Grump Central Archive: Week of 6 October 2019

Saturday, 12 October 2019

Friday was spent volunteering, and today will be spent cleaning up in preparation for a surprise visitor this afternoon, so I've been sufficiently distracted to keep from slipping into a darker place, although it does mean no progress on the house.


Friday, 11 October 2019

Septic system re-inspected. Getting ready to wrap up. "How long will it take to get the report?" I ask. "Two weeks" is the answer. Anyone see Money Pit? The stress of this whole ordeal is taking its toll on my head and body.


Thursday, 10 October 2019

Today I'm supposed to get my septic system re-inspected as a fix for the original engineer's failure to do it right the first time—four years ago. I'm drowning in a cesspool of incompetence and bureaucracy. And it's not helping with my depression one bit. Meanwhile, I ventured out into my private wilderness to check on the gutter system, and discovered some major earthworks going on at the bottom of the hill: that brand new foxhole is almost big enough for a small bear...


Wednesday, 9 October 2019

My head has been so messed up the last few days that I was convinced Monday was Tuesday. Part of that stems from being retired: days blend together, and weekends are irrelevant. But the larger part comes from being in the throes of a seriously depressed state. People who don't understand depression think I can just watch comedy movies or do "happy" things and make it go away. Nope.
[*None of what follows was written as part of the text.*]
We ran DFT-PBEsol on AgNaTa2O6 (space group Amm2) and found that its lowest optical phonon frequency at Γ (imaginary shown as negative) is 15.34 cm^-1, its average electronic part of the relative permittivity is 5.929 and its mean long-wavelength refractive index is 2.435.
We ran DFT-PBEsol on LiNiC2O6 (space group R-3) and found that its lowest optical phonon frequency at Γ (imaginary shown as negative) is -186.9 cm^-1.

It's more helpful to think of it as a case of the flu: there's no shortcut to the end (despite what some people mistakenly believe about the flu); you just have to ride it out.


Tuesday, 8 October 2019

I've been doing my best to just keep working, with the hopes it will distract me from the worst of the depression. I have at least finished all of the gutters on the house, which is an accomplishment that's been long coming.


Monday, 7 October 2019

Strange how short-lived the high from showering has been, as I find myself slipping into yet another funk; I'd have thought I'd be on top of the world for a month. Such is chronic depression. One strange consequence has been a really screwed-up sleep schedule: I'm usually in bed by 7-8 PM and up between 2 and 4 AM.


Sunday, 6 October 2019

Spent the day yesterday volunteering, so nothing got done on the house. Today I want to try and get the last of the gutters installed before we head into a week of rain.